» **Problem to work on**
Lines containing "minimum" should be pulled from the material below.

» **Input data**
......

Calculated properties

Compound  Symmetry  System  measured  Functional  Result
apatite-type Ba₅Os₃O₁₅Cl  -  -  -  r²SCAN  absolute difference between majority- and minority-spin VBM energies 1.23 eV; absolute difference between majority- and minority-spin CBM energies 0.03 eV
Na₃LiTi₂Se₆  C2/m  -  -  HSE06  calculated minimum direct band gap 1.64 eV; bandgap calculated with spin–orbit coupling (SOC) 1.23 eV; calculated minimum direct band gap with spin-orbit coupling 1.51 eV
Fr₂CaI₂Cl₂  I4/mmm  -  -  r²SCAN shifted to the HSE06 gap + SOC  energy at which direct absorption first reaches 1 per micrometre 4.95 eV; calculated absorption onset energy minus bandgap 0.10 eV; energy at which direct absorption first reaches 10 per micrometre 5.44 eV; direct absorption coefficient at 589 nm 0.00 per μm; ideal solar cell efficiency for a 0.5 μm thick absorber with direct absorption only 0.0 %
Mg₄Cu₃  I4/mmm  -  -  r²SCAN  copper 3d density of states at the Fermi energy per eV per copper atom 0.056
Y₂SbS  R3̄m  121Sb Mössbauer parameters  -  r²SCAN+rVV10  Sb Mössbauer shift δ (w.r.t. InSb) 1.63 mm/s; Mössbauer quadrupole coupling of antimony -1.14 mm/s; zz component of the Sb electric-field-gradient tensor in its principal axis system 2.60 ×10²¹ V/m²; electric field gradient asymmetry η at the antimony nucleus 0.00
La₂GaAl₇  P4mm  -  -  r²SCAN  bare Drude plasma energy 4.79 eV; unscreened plasma energy (minimum over polarisation directions) 4.58 eV; lowest-energy plasmon 13.47 eV; −Re(ε)/Im(ε) at a wavelength of 633 nm 0.16; opaque-surface solar absorptance α_sol 36 %; daylight transmittance of a 10 nm film 19 %
LuAlO₃  Imma  -  LuAlO3 (perovskite, Pnma): density = 8.34 g/cm³ (single crystal)  r²SCAN  energy above the ground-state hull 57 meV per atom; cohesive energy 6.85 eV per atom; mass per unit volume 8.37 g/cm^3
Ta₆NiRh  Pm3̄  -  -  r²SCAN  Ta 5d PDOS per atom integrated over occupied states 4.0; DOS-weighted average of E − EF over occupied Ta 5d states -2.41 eV; Ni 3d PDOS per atom integrated over occupied states 8.7; DOS-weighted average of E − EF over occupied Ni 3d states -2.28 eV; Rh 4d PDOS per atom integrated over occupied states 8.1; DOS-weighted average of E − EF over occupied Rh 4d states -3.47 eV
Sc3IrO in R-3c, rhombohedral by SevenNet-0 (machine-learned potential) -> G_Hill 58.87 GPa, VRH Young's modulus 148.3 GPa, C11 154.9 GPa, C12 48.27 GPa, C13 82.19 GPa, C33 219.9 GPa
WCl6 in R-3, at 3 GPa by HSE06+D3 -> volume 23 Å³ per atom; vs expt.: WCl6 (R-3) at ambient pressure: volume = 25.50 Å³/atom (diffraction)
MgYRh2Sn2 in P-3m1, trigonal, on the lattice of MgYRh2Ge2 by MACE-MPA-0 (machine-learned potential) -> G_Hill 53.87 GPa, VRH Young's modulus 146.3 GPa, C11 275.4 GPa, C12 138.8 GPa, C13 138.2 GPa, C33 193.1 GPa
Au4Ga3Bi3 in P3m1, trigonal by WC -> DOS near EF (about ±0.2 eV) 0.417 states/eV per atom
SrZnBiH in P3m1 by PBEsol -> computed minimum direct band gap 0.466 eV
NpNi2Ge2 in P4/mmm, +1.5% uniaxial strain along [001], other dimensions held by HSE06 (remark: doubtful: the result may owe much to the strain of another method's geometry) -> DOS near EF (about ±0.4 eV) 0.660 states/eV per atom
Mg2HgZnS4 in I-42m, tetragonal, +2.25% shear strain between [100] and [001] by PBEsol -> harmonic average of the effective mass of holes over crystal directions 0.469 m_e, ΔE vs. the undeformed cell 1.018 meV/atom, σ_shear 0.654 GPa
Zr4Ag3Pt5Sn4 in P-43m by PET-OMat-S (machine-learned potential) (remark: without LO-TO splitting) -> maximum zone-center phonon frequency (no LO-TO splitting) 178 cm-1
Sc4RhNi2Ga in R-3m, rhombohedral, on the lattice of Sc4RhPd2Ga by r2SCAN -> computed band gap 0.0 eV
FeCo3Al2 in P4/mmm, tetragonal by r2SCAN -> magnetic moment per atom 0.9 μB per atom
CoNiAl2 in Pmma, orthorhombic, +2% biaxial strain in the (010) plane, other dimensions held by PET-OMat-S (machine-learned potential) -> ΔE vs. the undeformed cell 9.999 meV/atom, half-trace of the in-plane stress tensor (compression negative) 6.465 GPa
Cd3Zn4SSe6 in Cm, monoclinic by MS0 (remark: doubtful: it includes the strain energy of another functional's geometry) -> E_form -0.7 eV atom⁻¹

......

» **Written response**
Na₃LiTi₂Se₆  C2/m  -  -  HSE06  calculated minimum direct band gap 1.64 eV; bandgap calculated with spin–orbit coupling (SOC) 1.23 eV; calculated minimum direct band gap with spin-orbit coupling 1.51 eV
La₂GaAl₇  P4mm  -  -  r²SCAN  bare Drude plasma energy 4.79 eV; unscreened plasma energy (minimum over polarisation directions) 4.58 eV; lowest-energy plasmon 13.47 eV; −Re(ε)/Im(ε) at a wavelength of 633 nm 0.16; opaque-surface solar absorptance α_sol 36 %; daylight transmittance of a 10 nm film 19 %
SrZnBiH in P3m1 by PBEsol -> computed minimum direct band gap 0.466 eV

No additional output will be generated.